CA: It has been fascinating. I’ve noticed even young people have been echoing the show’s critical take on Tinder. A drawing titled Men who have been mean to me on tinder has been reposted several times. Perhaps people relate to what it’s like to be a woman using online dating, or to reclaim some of those negative feelings. Coming up, I’m giving an artist’s talk, hosting a singles’ Valentine’s Day workshop and doing a reading of my work 1000 Tinder Opening Lines.
SH: Has any feedback surprised you?
CA: The ABC posted an article about the show which quickly got over 90 comments. They were all so funny. Some people said my work was misandrist, others discussed internet privacy.
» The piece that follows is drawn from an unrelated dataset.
doublet's centre).", "known_errors": "Our lab check was on faces of metals, clean and with atoms or small molecules. r²SCAN missed 19 measured shifts of the substrate's own top atoms by 0.07 eV on average, or 20% of their mean size (RPBE by 0.06 eV and PBEsol by 0.06 eV), and by 0.1 at most, and had the right sign in 15 of the 15 of 0.2 eV or more. It missed 34 binding energies by 0.20 eV on average, or 0.05% (RPBE by 0.26 eV and PBEsol by 0.27 eV), and by 0.7 at most. In a change of those from one species or surface to another it missed by 0.29 eV, or 23% of the changes' mean size. That met our own marks. It had no case like this one, with such a species on this sort of substrate, so these values' errors may be larger. The scale of Ti is set in a metallic crystal, and carries over to other materials less well. On such scales r²SCAN's binding energies of gases were off from measurements by -0.1 to +0.1 eV for Sn, -1.2 to -0.3 eV for Ti, -1.1 to -0.3 eV for Cr, +0.3 to +0.4 eV for Fe and +0.2 to +0.9 eV for Co (at most 0.3%), and no other element was tested. A distance between such a line and another element's has that error too, and shifts between like compounds should be surer. In the tests by which we chose the PAW files, r²SCAN's shifts between molecules differed on average from those of all-electron PySCF, whose whole core relaxes, by 0.07 eV for F (6%; 8 molecules; 0.05 eV in the final-state part alone), 0.06 eV for C (1%; 10 molecules; 0.03 eV in the final-state part alone), 0.06 eV for Ti (2%; 3 molecules; 0.14 eV in the final-state part alone) and 0.06 eV for Si (2%; 6 molecules; 0.06 eV in the final-state part alone). In tests on Al, Cu or Ru, a line moved by 0.02 eV on average and 0.07 at most with the holes twice as far apart, at the same coverage (6 holes, in PBEsol); by 0.01 eV on average and 0.02 at most with a finer k-mesh (6 holes, in PBEsol); by 0.04 eV on average and 0.14 at most with a cutoff of 600 eV and exact projectors (6 holes, in r²SCAN). At the top of a tall species the holes' distance moved one by 0.11 eV. No thicker slab of a metal was tested. No shift of a surface species from a free molecule was checked against measurements, and such a one also has the error of the face's vacuum level. The lines are for this coverage, and include the field of the species in the other cells. In three PBEsol tests outside metals, a quarter of the coverage moved a line by 0.14 to 0.37 eV, or 14 to 27% of the species' change to the vacuum level. A line also depends on its structure: bonds 0.02 Å shorter moved one molecule's Hf 4f by 0.22 eV.", "substrate": {"about": "Its own lines are of a hole in a supercell of 108 atoms of the bulk crystal, at the slab's calculated lattice. The scales' crystals have lattices of their own, so even a pure metal's line can differ a little from the one that sets its scale.", "binding_energy_eV": {"Ti 2p3/2": {"r²SCAN": 453.35, "RPBE": 453.39, "PBEsol": 453.36}, "Si 2p3/2": {"r²SCAN": 98.97, "RPBE": 99.08, "PBEsol": 99.16}}, "clean_face's_work_function_eV": {"r²SCAN": 3.76, "RPBE": 3.66, "PBEsol": 3.84}, "work_function_with_the_species_in_r²SCAN_eV": 5.04}, "lines": [{"line": "F 1s", "atom": "F1", "which_is": "F, bonded to Si and Ti of the surface", "atoms_like_it_with_itself": 2, "bond_lengths_ang": {"surface Si": [1.77], "surface Ti": [2.18]}, "height_over_the_clean_face's_outermost_heavy_atom_ang": 1.4, "binding_energy_eV": {"r²SCAN": 685.2, "RPBE": 685.08, "PBEsol": 685.19}, "shifts": [{"from": "free C4F8's F bonded to C", "eV": {"r²SCAN": -5.77, "RPBE": -5.75, "PBEsol": -5.65}, "initial-state_part_in_r²SCAN_eV": -2.2, "final-state_part_in_r²SCAN_eV": -3.57}], "in_r²SCAN": {"bader_charge_without_and_with_the_hole_e": [-0.87, -0.12], "species'_gain_of_bader_electrons_with_the_hole": 0.3, "range_of_the_like_atoms'_initial-state_shifts_from_this_one_eV": [0.0, 0.07], "correction_for_the_hole's_images_already_included_eV": 0.0}}, {"line": "C 1s", "atom": "C2", "which_is": "C in C4F5, bonded to 2 C, and to Ti of the surface", "atoms_like_it_with_itself": 1, "bond_lengths_ang": {"C": [1.35, 1.53], "surface Ti": [2.15]}, "height_over_the_clean_face's_outermost_heavy_atom_ang": 2.2, "binding_energy_eV": {"r²SCAN": 283.4, "RPBE": 283.34, "PBEsol": 283.54}, "shifts": [{"from": "free C4F8's C bonded to 2 F and 2 C", "eV": {"r²SCAN": -9.94, "RPBE": -9.74, "PBEsol": -9.59}, "initial-state_part_in_r²SCAN_eV": -6.67, "final-state_part_in_r²SCAN_eV": -3.27}], "in_r²SCAN": {"bader_charge_without_and_with_the_hole_e": [-0.35, -1.14], "species'_gain_of_bader_electrons_with_the_hole": 0.68, "correction_for_the_hole's_images_already_included_eV": -0.02}}, {"line": "F 1s", "atom": "F3", "which_is": "F, bonded to Ti of the surface", "atoms_like_it_with_itself": 1, "bond_lengths_ang": {"surface Ti": [1.79]}, "height_over_the_clean_face's_outermost_heavy_atom_ang": 1.9, "binding_energy_eV": {"r²SCAN": 683.57, "RPBE": 683.54, "PBEsol": 683.64}, "shifts": [{"from": "free C4F8's F bonded to C", "eV": {"r²SCAN": -7.39, "RPBE": -7.29, "PBEsol": -7.2}, "initial-state_part_in_r²SCAN_eV": -3.62, "final-state_part_in_r²SCAN_eV": -3.77}], "in_r²SCAN": {"bader_charge_without_and_with_the_hole_e": [-0.66, 0.0], "species'_gain_of_bader_electrons_with_the_hole": 0.39, "correction_for_the_hole's_images_already_included_eV": -0.01}}, {"line": "F 1s", "atom": "F4", "which_is": "F in C4F5, bonded to C", "atoms_like_it_with_itself": 4, "bond_lengths_ang": {"C": [1.36]}, "height_over_the_clean_face's_outermost_heavy_atom_ang": 3.3, "binding_energy_eV": {"r²SCAN": 686.67, "RPBE": 686.57, "PBEsol": 686.61}, "shifts": [{"from": "free C4F8's F bonded to C", "eV": {"r²SCAN": -4.29, "RPBE": -4.26, "PBEsol": -4.23}, "initial-state_part_in_r²SCAN_eV": -2.3, "final-state_part_in_r²SCAN_eV": -1.99}], "in_r²SCAN": {"bader_charge_without_and_with_the_hole_e": [-0.68, 0.04], "species'_gain_of_bader_electrons_with_the_hole": 0.37, "range_of_the_like_atoms'_initial-state_shifts_from_this_one_eV": [-0.09, 0.06], "correction_for_the_hole's_images_already_included_eV": -0.1}}, {"line": "F 1s", "atom": "F5", "which_is": "F in C4F5, bonded to C", "atoms_like_it_with_itself": 1, "bond_lengths_ang": {"C": [1.33]}, "height_over_the_clean_face's_outermost_heavy_atom_ang": 3.0, "binding_energy_eV": {"r²SCAN": 687.11, "RPBE": 687.04, "PBEsol": 687.08}, "shifts": [{"from": "free C4F8's F bonded to C", "eV": {"r²SCAN": -3.86, "RPBE": -3.8, "PBEsol": -3.77}, "initial-state_part_in_r²SCAN_eV": -1.37, "final-state_part_in_r²SCAN_eV": -2.49}], "in_r²SCAN": {"bader_charge_without_and_with_the_hole_e": [-0.68, 0.03], "species'_gain_of_bader_electrons_with_the_hole": 0.43, "correction_for_the_hole's_images_already_included_eV": -0.05}}, {"line": "C 1s", "atom": "C6", "which_is": "C in C4F5, bonded to F and 2 C", "atoms_like_it_with_itself": 1, "bond_lengths_ang": {"F": [1.33], "C": [1.35, 1.49]}, "height_over_the_clean_face's_outermost_heavy_atom_ang": 3.1, "binding_energy_eV": {"r²SCAN": 285.96, "RPBE": 285.82, "PBEsol": 285.97}, "shifts": [{"from": "free C4F8's C bonded to 2 F and 2 C", "eV": {"r²SCAN": -7.38, "RPBE": -7.26, "PBEsol": -7.16}, "initial-state_part_in_r²SCAN_eV": -4.05, "final-state_part_in_r²SCAN_eV": -3.33}], "in_r²SCAN": {"bader_charge_without_and_with_the_hole_e": [0.51, -0.47], "species'_gain_of_bader_electrons_with_the_hole": 0.73, "correction_for_the_hole's_images_already_included_eV": -0.02}}, {"line": "C 1s", "atom": "C7", "which_is": "C in C4F5, bonded to 2 F and 2 C", "atoms_like_it_with_itself": 2, "bond_lengths_ang": {"F": [1.35, 1.36], "C": [1.53, 1.56]}, "height_over_the_clean_face's_outermost_heavy_atom_ang": 3.3, "binding_energy_eV": {"r²SCAN": 289.06, "RPBE": 288.84, "PBEsol": 288.93}, "shifts": [{"from": "free C4F8's C bonded to 2 F and 2 C", "eV": {"r²SCAN": -4.28, "RPBE": -4.23, "PBEsol": -4.2}, "initial-state_part_in_r²SCAN_eV": -2.2, "final-state_part_in_r²SCAN_eV": -2.08}], "in_r²SCAN": {"bader_charge_without_and_with_the_hole_e": [1.23, 0.27], "species'_gain_of_bader_electrons_with_the_hole": 0.47, "range_of_the_like_atoms'_initial-state_shifts_from_this_one_eV": [0.0, 0.09], "correction_for_the_hole's_images_already_included_eV": -0.09}}, {"line": "Ti 2p3/2", "atom": "Ti8", "which_is": "surface Ti bonded to 7 Si, and to F of the species", "atoms_like_it_with_itself": 2, "bond_lengths_ang": {"Si": "2.60 to 2.86", "species F": [2.18]}, "height_over_the_clean_face's_outermost_heavy_atom_ang": 0.0, "binding_energy_eV": {"r²SCAN": 454.06, "RPBE": 454.04, "PBEsol": 454.01}, "shifts": [{"from": "the substrate's own line", "eV": {"r²SCAN": 0.71, "RPBE": 0.65, "PBEsol": 0.65}, "initial-state_part_in_r²SCAN_eV": 1.05, "final-state_part_in_r²SCAN_eV": -0.34}], "in_r²SCAN": {"bader_charge_without_and_with_the_hole_e": [1.32, 0.92], "correction_for_the_hole's_images_already_included_eV": 0.0}}, {"line": "Si 2p3/2", "atom": "Si9", "which_is": "surface Si bonded to 2 Si and 3 Ti, and to F of the species", "atoms_like_it_with_itself": 2, "bond_lengths_ang": {"Si": [2.54, 2.58], "Ti": [2.61, 2.62, 2.83], "species F": [1.79]}, "height_over_the_clean_face's_outermost_heavy_atom_ang": 0.0, "binding_energy_eV": {"r²SCAN": 100.01, "RPBE": 100.05, "PBEsol": 100.13}, "shifts": [{"from": "the substrate's own line", "eV": {"r²SCAN": 1.04, "RPBE": 0.97, "PBEsol": 0.97}, "initial-state_part_in_r²SCAN_eV": 1.04, "final-state_part_in_r²SCAN_eV": 0.0}], "in_r²SCAN": {"bader_charge_without_and_with_the_hole_e": [0.15, -0.32], "correction_for_the_hole's_images_already_included_eV": 0.0}}, {"line": "Ti 2p3/2", "atom": "Ti10", "which_is": "surface Ti bonded to 8 Si, and to F of the species", "atoms_like_it_with_itself": 1, "bond_lengths_ang": {"Si": "2.62 to 2.90", "species F": [1.79]}, "height_over_the_clean_face's_outermost_heavy_atom_ang": 0.2, "binding_energy_eV": {"r²SCAN": 454.44, "RPBE": 454.41, "PBEsol": 454.37}, "shifts": [{"from": "the substrate's own line", "eV": {"r²SCAN": 1.09, "RPBE": 1.02, "PBEsol": 1.01}, "initial-state_part_in_r²SCAN_eV": 1.19, "final-state_part_in_r²SCAN_eV": -0.1}], "in_r²SCAN": {"bader_charge_without_and_with_the_hole_e": [1.51, 1.11], "correction_for_the_hole's_images_already_included_eV": 0.0}}, {"line": "Ti 2p3/2", "atom": "Ti11", "which_is": "surface Ti bonded to 8 Si, and to C of the species", "atoms_like_it_with_itself": 1, "bond_lengths_ang": {"Si": "2.60 to 2.84", "species C": [2.15]}, "height_over_the_clean_face's_outermost_heavy_atom_ang": 0.0, "binding_energy_eV": {"r²SCAN": 453.92, "RPBE": 453.9, "PBEsol": 453.86}, "shifts": [{"from": "the substrate's own line", "eV": {"r²SCAN": 0.57, "RPBE": 0.51, "PBEsol": 0.5}, "initial-state_part_in_r²SCAN_eV": 0.79, "final-state_part_in_r²SCAN_eV": -0.22}], "in_r²SCAN": {"bader_charge_without_and_with_the_hole_e": [1.4, 0.99], "correction_for_the_hole's_images_already_included_eV": 0.0}}], "agreement_of_the_functionals": {"shifts_whose_sign_they_agree_on": 11, "shifts_whose_sign_they_disagree_on": 0, "their_mean_span": "0.12 eV, or 3% of the shifts' mean size"}, "clean_face's_top_atoms'_binding_energies_in_r²SCAN_eV": ["Si bonded to 2 Si and 4 Ti, 0.1 Å deep: 99.04", "Ti bonded to 8 Si, 0.1 Å deep: 453.74", "Ti bonded to 10 Si, 2.2 Å deep: 453.35", "Ti bonded to 10 Si, 2.1 Å deep: 453.68", "Si bonded to 2 Si and 5 Ti, 2.2 Å deep: 99.11"], "structure": {"about": "In Å, with z along the outward normal. The atoms with lines are numbered, and the rest of the species and the slab's nearest atoms follow.", "cell_ang": [[12.547, 0.0, 0.0], [-1.763, 12.492, 0.0], [0.0, 0.0, 22.0]], "atoms": ["F1 0.00 0.00 0.00", "C2 -1.81 3.12 0.75", "F3 -2.47 -1.75 0.49", "F4 -3.98 3.22 1.86", "F5 0.17 4.29 1.58", "C6 -0.99 3.65 1.68", "C7 -2.73 2.68 1.88", "Ti8 1.65 -0.16 -1.42", "Si9 -3.56 0.75 -1.39", "Ti10 -2.77 -1.75 -1.27", "Ti11 -1.84 3.00 -1.40", "F -4.68 1.20 -0.06", "C -1.77 3.33 2.91", "F -2.27 4.38 3.61", "F -1.20 2.49 3.81", "F -2.89 1.34 2.03", "Si -0.99 0.54 -1.36", "Ti -6.29 1.38 -1.42", "Si -3.25 -0.45 -3.61", "Si -2.34 4.30 -3.59", "Si 1.23 1.15 -3.62", "Si 2.55 -2.59 -1.53", "Ti -4.09 2.17 -3.52", "Si 2.17 -1.44 -3.63", "Si -1.41 1.68 -3.61", "Si 0.86 2.39 -1.58", "Si -4.06 9.45 -3.57", "Si -5.44 -1.31 -1.50", "Si -9.03 1.82 -1.43", "Si -4.57 -3.79 -1.50", "Si -8.17 -0.56 -1.43", "Si -0.14 5.17 -1.56", "Si -2.74 5.65 -1.47", "Si -3.66 8.07 -1.47", "Si -4.58 3.74 -1.58", "Si -0.02 -2.46 -1.60", "Ti -0.55 -0.92 -3.52", "Si -5.83 0.05 -3.57", "Ti 0.39 3.76 -3.62", "Ti -8.59 0.62 -3.65"]}, "run_times": ["the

Interestingly, it is always men who have a problem with privacy in my work. One of them called me deplorable, for taking ‘these poor men’s’ profiles and making them public. While it’s never my intention to make fun or be cruel, the profiles were already public, populated by the users themselves. For my work Describe Yourself in One Word, I asked 1000 male Tinder users to describe themselves. Some I told about the project, others I didn’t.
The ABC discussion made me think about how attacked people feel when they go outside their bubble and interact with non-like-minded people.
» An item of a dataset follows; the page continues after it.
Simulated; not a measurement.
{"formula": "SnSO4", "space_group": "P-1", "property": "surface energy and band edges", "of": {"face": "(0 1 1)", "termination": "Sn, with 2 O at 1.12 Å beneath it as cut"}, "method": {"name": "r²SCAN+rVV10 on a slab, with HSE06 for the band edges that are marked so", "program": "dft", "known_error": "In our tests on ten faces, ionisation energies were on average 0.4 eV off in HSE06 and 0.8 in r²SCAN, and up to 1.1 and 1.7 too low (MgO), and seven faces' affinities 0.3 and 0.4 eV off on average, and up to 0.9 and 1.2; the surface energy is untested."}, "notes": ["The band edges are the crystal's own, and leave out the face's states in the gap.", "Layers, chains or molecules can stay where the learned potential left them, with forces under the limit, so the outer atoms' moves are unsure.", "The cut isn't flat, but goes round some atoms.", "The cut breaks 4.6 Sn–O (2.33 Å) bonds per nm², besides 4.6 Sn–O (2.90 Å) contacts, for the two new faces together.", "The slab is bare and stoichiometric. A learned potential (PET-OMat) chose its cut and starting positions, from which r²SCAN+rVV10 relaxed it, with its middle held. A reconstruction may have been missed.", "The values leave out spin–orbit coupling.", "The remaining notes are on the crystal's structure and ground state.", "The gap in r²SCAN+rVV10 is typically 20 to 30% too narrow, by our tests."], "structure": {"cell": {"a": 4.79, "b": 4.966, "c": 7.246, "alpha": 96.71, "beta": 100.67, "gamma": 88.03}, "sites": [["Sn", "2i", 0.2298, 0.6949, 0.6991], ["S", "2i", 0.257, 0.8122, 0.191], ["O", "2i", 0.0346, 0.1766, 0.7708], ["O", "2i", 0.2642, 0.6764, 0.9999], ["O", "2i", 0.359, 0.0962, 0.2096], ["O", "2i", 0.4431, 0.6576, 0.3305]], "relaxed_in": "r²SCAN+rVV10", "starting_structure": "a calculated one from the Materials Project", "slab": {"atoms": 60, "thickness_A": 19.2, "surface_cell": {"a": 4.79, "b": 9.25, "gamma": 99.4}}}, "values": {"surface_energy_J_per_m2": 0.32, "ionisation_energy_eV": 5.15, "electron_affinity_eV": 1.39, "ionisation_energy_hse06_eV": 5.47, "electron_affinity_hse06_eV": 1.0, "gap_at_face_eV": 3.49, "empty_surface_states_below_conduction_bottom_eV": 0.27, "tensile_surface_stress_averaged_over_directions_N_per_m": -0.1, "outer_atoms_move_out_from_slab_middle_A": {"Sn": -0.33}}, "ground_state": {"method": "r²SCAN+rVV10", "program": "dft", "energy_above_hull_meV_per_atom": 72, "magnetic_order": "none"}, "notes_on_the_results": {"notes": ["The remaining notes are on the crystal's structure and ground state.", "The crystal's relaxation began in space group P-1 with 24 atoms in the primitive cell, and ended within 0.03 Å of a smaller cell in that group.", "Another structure of this formula, a measured one (COD 2106908) in space group Pnma, lies 18 meV per atom below the crystal."]}, "run_times": {"this_property": ["The learned potential PET-OMat, first guess at the structure, which DFT may not use (12 atoms): 14 s on 4 vCPUs (AMD EPYC).", "The learned potential PET-OMat, screening and relaxations of candidate slabs, 3 runs (at most 128 atoms): from 81 s (1 face) to 6.9 min (14 faces) on 16 vCPUs (Intel Xeon), summing to 10 min.", "r²SCAN+rVV10 relaxation in a fixed cell, 8 runs (cell with vacuum): from 18 s (24 atoms, 16 k-points, 9 steps) to 58 s (60 atoms, 12 k-points, 12 steps) on 16 vCPUs, summing to 5.0 min.", "r²SCAN+rVV10 single point, 11 runs: from 5 s (12 atoms, 105 k-points) to 27 s (60 atoms, 15 k-points, cell with vacuum) on 16 vCPUs (AMD EPYC), summing to 2.5 min.", "r²SCAN+rVV10 single point, 4 runs: from 12 s (12 atoms, 100 k-points) to 20 s (24 atoms, 9 k-points, cell with vacuum) on 4 vCPUs (AMD EPYC), summing to 63 s.", "r²SCAN+rVV10 single point with band energies, 4 runs (cell with vacuum): from 29 s (60 atoms, 15 k-points, bands at 29 k-points) to 59 s (60 atoms, 15 k-points, bands at 22 k-points) on 16 vCPUs (AMD EPYC), summing to 2.6 min.", "r²SCAN+rVV10 single point with band energies, 2 runs (12 atoms, bands at 1 k-point): 7 s (36 k-points) and 9 s (54 k-points) on 4 vCPUs (AMD EPYC).", "HSE06 single point with band energies (12 atoms, 36 k-points, bands at 5 k-points): 15 s on 16 vCPUs (AMD EPYC).", "HSE06 single point, 4 runs (cell with vacuum): from 93 s (24 atoms, 9 k-points) to 6.3 min (36 atoms, 6 k-points) on 16 vCPUs (AMD EPYC), summing to 16 min.", "Together these used 9.7 vCPU-hours.", "These runs were for 4 cuts of its faces together."]}}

SH: Your method involves collecting hundreds of interactions from online dating. What drives this volume of research?
CA: At the heart of me there’s a detective who needs to gather all the data. It also comes from the fact that people have emotional reactions to my work. I get a lot of ‘Not all men…’ or ‘That’s not my experience…’ And maybe subconsciously I’ve found a way to reply with data. I mean, 69 men said ‘horny’ for their one-word descriptor. The numbers don’t lie.
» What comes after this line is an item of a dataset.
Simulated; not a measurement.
{"formula": "TlNpSnSe3", "space_group": "P2_1/m", "property": "orbital make-up of the electronic states", "method": {"name": "r²SCAN+rVV10, with Löwdin's projections of the states", "program": "our DFT code", "known_error": "In our tests on 61 crystals, our DFT code and VASP agreed within 0.05 eV on a centre and 1 point on a share nine times in ten, but another choice of orbitals often changes a share by 10 to 60% of itself, and typically moves a centre by 0.1 eV, or by 0.3 for an early metal's d and 0.7 for a metal's p."}, "notes": ["Our DFT code projects the states on free atoms' orbitals, made orthogonal by Löwdin's method, and our own script averages over energy, so counts and shares are approximate.", "A shell's centre is the mean energy of the middle 80% of its filled states, over all its element's atoms, and its marks are the means around their 10% and 90% points. Its count includes its share of the bonds, so a formally empty shell has one too.", "Energies are from the valence-band top, and states are counted down to −12 eV, or −17 for Tl 6s, Tl 6p, Np 6d, Sn 5s, Sn 5p and Se 4p. A shell may have gaps between its marks, so its centre is a mean and needn't be a level. Weight in a distant band can pull a mark far out, and the centre too.", "In reality the 5f states of Np are much changed by spin–orbit coupling and by correlation, which are left out, so their figures are only a rough guide.", "The shares of the highest filled and the lowest empty state are means over any states that are degenerate with them. Those within 0.3 eV can differ, since a flatter band nearby can outweigh that state.", "The rest of the states lies in shells that aren't named, such as most elements' outer s, or in no orbital, as between the atoms. Most metals' empty p shells aren't projected on, so their neighbours' counts and shares take in part of that weight.", "The d shell of Np is wide enough to take in part of the neighbours' states, so its weight in the filled states can be too high.", "These states are calculated without spin–orbit coupling, which would split Se 4p, Sn 5p and Tl 6p, and could mix or swap the make-up of the band edges.", "The remaining notes are on the crystal's structure and ground state.", "A partly filled 5f shell has several states in r²SCAN, and a calculation can end in one that is up to 0.1 eV per atom above the lowest, with another gap and another ranking of the magnetic orders.", "The ground state's moments on neptunium are the spins alone, without the orbital moments that spin–orbit coupling brings. The real moments on neptunium, and their order, may be quite different, or they may vanish.", "r²SCAN puts the filled 5f levels of neptunium too high and the empty ones too low, so the real gap may be much wider than r²SCAN's.", "The ground state's two gaps alone don't show whether spin–orbit coupling has inverted the bands.", "With spin–orbit coupling a gap in r²SCAN+rVV10 is usually too narrow, unless the bands are inverted, so it needn't be nearer the real one than the gap without.", "r²SCAN+rVV10 can choose the wrong magnetic order, or give one to a crystal that really has none."], "caution": "The crystal's structure or ground state is in some doubt; see the notes after the results.", "structure": {"cell": {"a": 9.236, "b": 4.173, "c": 9.567, "beta": 99.19}, "sites": [["Tl", "2e", 0.1646, 0.25, 0.1729], ["Np", "2e", 0.6359, 0.25, 0.1663], ["Sn", "2e", 0.1395, 0.25, 0.532], ["Se", "2e", 0.1346, 0.25, 0.8164], ["Se", "2e", 0.5868, 0.25, 0.8563], ["Se", "2e", 0.6702, 0.25, 0.4744]], "relaxed_in": "r²SCAN+rVV10", "starting_structure": "a calculated one from the Alexandria database"}, "values": {"filled_shells": {"Tl 6s": {"electrons_per_atom": 1.9, "centre_eV": -5.61, "lower_mark_eV": -7.1, "upper_mark_eV": -2.3}, "Tl 6p": {"electrons_per_atom": 0.9, "centre_eV": null, "lower_mark_eV": null, "upper_mark_eV": -2.0}, "Np 6d": {"electrons_per_atom": 1.9, "centre_eV": null, "lower_mark_eV": null, "upper_mark_eV": -1.9}, "Np 5f": {"electrons_per_atom": 4.2, "centre_eV": -0.71, "lower_mark_eV": -2.0, "upper_mark_eV": -0.3}, "Sn 5s": {"electrons_per_atom": 1.6, "centre_eV": -6.88, "lower_mark_eV": -10.4, "upper_mark_eV": -1.6}, "Sn 5p": {"electrons_per_atom": 2.0, "centre_eV": null, "lower_mark_eV": null, "upper_mark_eV": -1.9}, "Se 4p": {"electrons_per_atom": 4.5, "centre_eV": -3.09, "lower_mark_eV": -5.1, "upper_mark_eV": -1.8}}, "shares_within_0.3_eV_of_the_valence_band_top_percent": {"Np 5f": 75, "Se 4p": 18, "Np 6d": 3, "Tl 6p": 2, "Sn 5p": 1, "Sn 5s": 1, "the rest": 1}, "shares_within_0.3_eV_of_the_conduction_band_bottom_percent": {"Tl 6p": 34, "Sn 5p": 29, "Se 4p": 10, "Np 5f": 9, "Sn 5s": 5, "Np 6d": 4, "Tl 6s": 1, "the rest": 9}, "shares_of_the_highest_filled_state_percent": {"Np 5f": 70, "Se 4p": 26, "Tl 6s": 1, "Np 6d": 1, "Tl 6p": 1, "the rest": 1}, "shares_of_the_lowest_empty_state_percent": {"Tl 6p": 49, "Sn 5p": 28, "Se 4p": 6, "Sn 5s": 4, "Np 5f": 3, "Np 6d": 1, "the rest": 8}, "other_spins_edge_below_the_valence_band_top_eV": 0.41, "other_spins_edge_above_the_conduction_band_bottom_eV": 0.02, "top_and_bottom_have_opposite_spins": true}, "ground_state": {"method": "r²SCAN+rVV10", "program": "our DFT code", "energy_above_hull_meV_per_atom": 55, "magnetic_order": "ferromagnetic", "kind_of_order_is_decided_in_this_method": false}, "notes_on_the_results": {"notes": ["Part of Tl 6p lies far down, among the s bands, which pull its lower mark down to −13.1 eV, and can pull its centre too, which comes out at −4.81 eV, so neither is given as a value.", "Part of Np 6d lies far down, among the s bands, which pull its lower mark down to −13.3 eV, and can pull its centre too, which comes out at −4.52 eV, so neither is given as a value.", "Part of Sn 5p lies far down, among the s bands, which pull its lower mark down to −11.5 eV, and can pull its centre too, which comes out at −4.37 eV, so neither is given as a value.", "The remaining notes are on the crystal's structure and ground state.", "The magnetic order is undecided, since an order that lay near or below parallel spins in rougher runs has no final run on this structure."]}, "run_times": {"this_property": ["Our DFT code, r²SCAN+rVV10 single point with density of states (24 atoms, 48 k-points, 252-point k-mesh for the density of states, spin-polarised): 13 min on 16 vCPUs (Intel Xeon)."]}}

SH: Cook placed your work alongside that of Albert Tucker (1914-1999), an Australian modernist icon. How did that strike you?
CA: It seemed strange at first, but when I saw his works up close (for example his painting of fleshy, bathing women), it made sense from a material perspective. Put his drawings beside my visual diaries and there are interesting similarities. The immediacy of marks, interpretation of figures.
Somebody asked me if Tucker would like the show. I wondered about that. I employed an internet psychic to ask Tucker’s ghost. The answer was wishy-washy. Obviously.
Ultimately, I think he would not like it. His pain, his views on women, these things mean he wouldn’t understand it as we do. I also think maybe that doesn’t matter. I do feel a closeness to him, though. When I see his work, I think ‘Oh, there’s my mate Albert.’ I sympathise with his experience of emoting and processing trauma through art.
SH: When I first saw your name billed alongside Tucker’s, I found myself scanning his work for pink, which you use liberally. What’s your relationship with pink?
CA: I used to hate pink. I’m a goth at heart. So it just wasn’t on the cards, style-wise. Now, I can’t get enough. In this exhibition, the walls are pink.
In 2016, the Pantone colour of the year was Rose Quartz, also known as millennial pink. It became such a trend for fashion, homewares, technology, devices; everything was that soft, baby pink. So much so that it has become a neutral. If you go to Kmart to buy a cushion, they will come in black, cream and pink, as though pink is nothing now, like white. Pink will live on. Mark my words.